SOLUTION 5: $\ \$ To integrate $\displaystyle{ \int{x^3 \sqrt{4-9x^2} } \ dx } = \displaystyle{ \int {x^3 \sqrt{4(1-(9/4)x^2)} } \ dx } = \displaystyle{ 2 \int {x^3 \sqrt{1-((3/2)x)^2} } \ dx }$ use the trig substitution $$x = (2/3)\sin \theta$$ so that $$dx = (2/3) \cos \theta \ d \theta$$ Substitute into the original problem, replacing all forms of x, getting $$\displaystyle {\displaystyle{ 2 \int {x^3 \sqrt{1-((3/2)x)^2} } \ dx } = 2 \int {( (2/3)\sin \theta )^3 \sqrt{1-((3/2)( (2/3)\sin \theta ) )^2} } (2/3) \cos \theta \ d \theta }$$ $$= \displaystyle { 4/3 \int { (2/3)^3 \sin^3 \theta \sqrt{1-\sin^2 \theta } } \cos \theta \ d \theta }$$ $$= \displaystyle { 32/81 \int { \sin^3 \theta \cos \theta \cos \theta } \ d \theta }$$ $$= \displaystyle { 32/81 \int { \sin^3 \theta \cos^2 \theta } \ d \theta }$$ (Recall that $\sin^2 \theta = 1 - \cos^2 \theta$.) $$= \displaystyle { 32/81 \int { \sin \theta \sin^2 \theta \cos^2 \theta } \ d \theta }$$ $$= \displaystyle { 32/81 \int { \sin \theta ( 1 - \cos^2 \theta ) \cos^2 \theta } \ d \theta }$$ $$= \displaystyle { 32/81 \int { \sin \theta ( \cos^2 \theta - \cos^4 \theta) } \ d \theta }$$ (Now let $u= \cos \theta \ \longrightarrow \ du= - \sin \theta \ \longrightarrow \ -du = \sin \theta$.) $$= \displaystyle { - 32/81 \int { (u^2 - u^4) } \ d \theta }$$ $$= \displaystyle { - \frac{32}{81} { \Big( \frac{ u^3}{ 3 } - \frac{ u^5 }{5} \Big) } + C }$$ $$= \displaystyle { - \frac{32}{81} { \Big( \frac{ (\cos \theta )^3}{ 3 } - \frac{ ( \cos \theta )^5 }{5} \Big) } + C }$$ $\Big($We need to write our final answer in terms of $x$.

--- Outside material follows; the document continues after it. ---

DFT results

| Formula | Symmetry | System | Theory | Remark | Result |
|---|---|---|---|---|---|
| Si<sub>3</sub>Ge:Te (P-4m2, [Te] = 7.5×10²⁰ cm⁻³, 2.08% of Si sites) | - | ordered alloy, periodic array of neutral dopants, site beside 2 Si and 2 Ge, at the undoped r2SCAN lattice, site symmetry mm2, no spin-orbit coupling | TASK on r²SCAN geometries | the same calculation in HSE06 missed its lab check; another form is close in energy, and other methods may prefer it | m*<sub>opt</sub> (undoped host, rigid bands, same electron concentration) 0.453 m₀; unscreened plasma energy of the undoped host in the rigid-band approximation at the same electron concentration 2.14 eV |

Since $x = (2/3) \sin \theta$ it follows that $$\sin \theta = \displaystyle{ 3x \over 2 } = \displaystyle{ opposite \over hypotenuse }$$ and from the Pythagorean Theorem that $$\displaystyle (adjacent)^2 + (opposite)^2 = (hypotenuse)^2 \ \ \longrightarrow$$ $$(adjacent)^2 + (3x)^2 = (2)^2 \ \ \longrightarrow \ \ \ adjacent = \sqrt{4-9x^2} \ \ \longrightarrow$$ $$\cos \theta = \displaystyle{ adjacent \over hypotenuse }= \displaystyle{ \sqrt{4-9x^2} \over 2 } . \Big)$$ $$= \displaystyle { - \frac{32}{81} \Big( \Big( \frac{1}{3} \Big( { \sqrt{4-9x^2} \over 2 } \Big)^3 - \frac{1}{5} \Big( { {\sqrt{4-9x^2} \over 2 } \Big)^5 } \Big) + C }$$ $$= \displaystyle { - \frac{32}{81} \Big( \frac{1}{3} \cdot \frac{1}{8} (4-9x^2)^{3/2} - \frac{1}{5} \cdot \frac{1}{32} (4-9x^2)^{5/2} \Big) + C }$$ $$= \displaystyle { - \frac{4}{243} (4-9x^2)^{3/2} + \frac{1}{405} (4-9x^2)^{5/2} + C }$$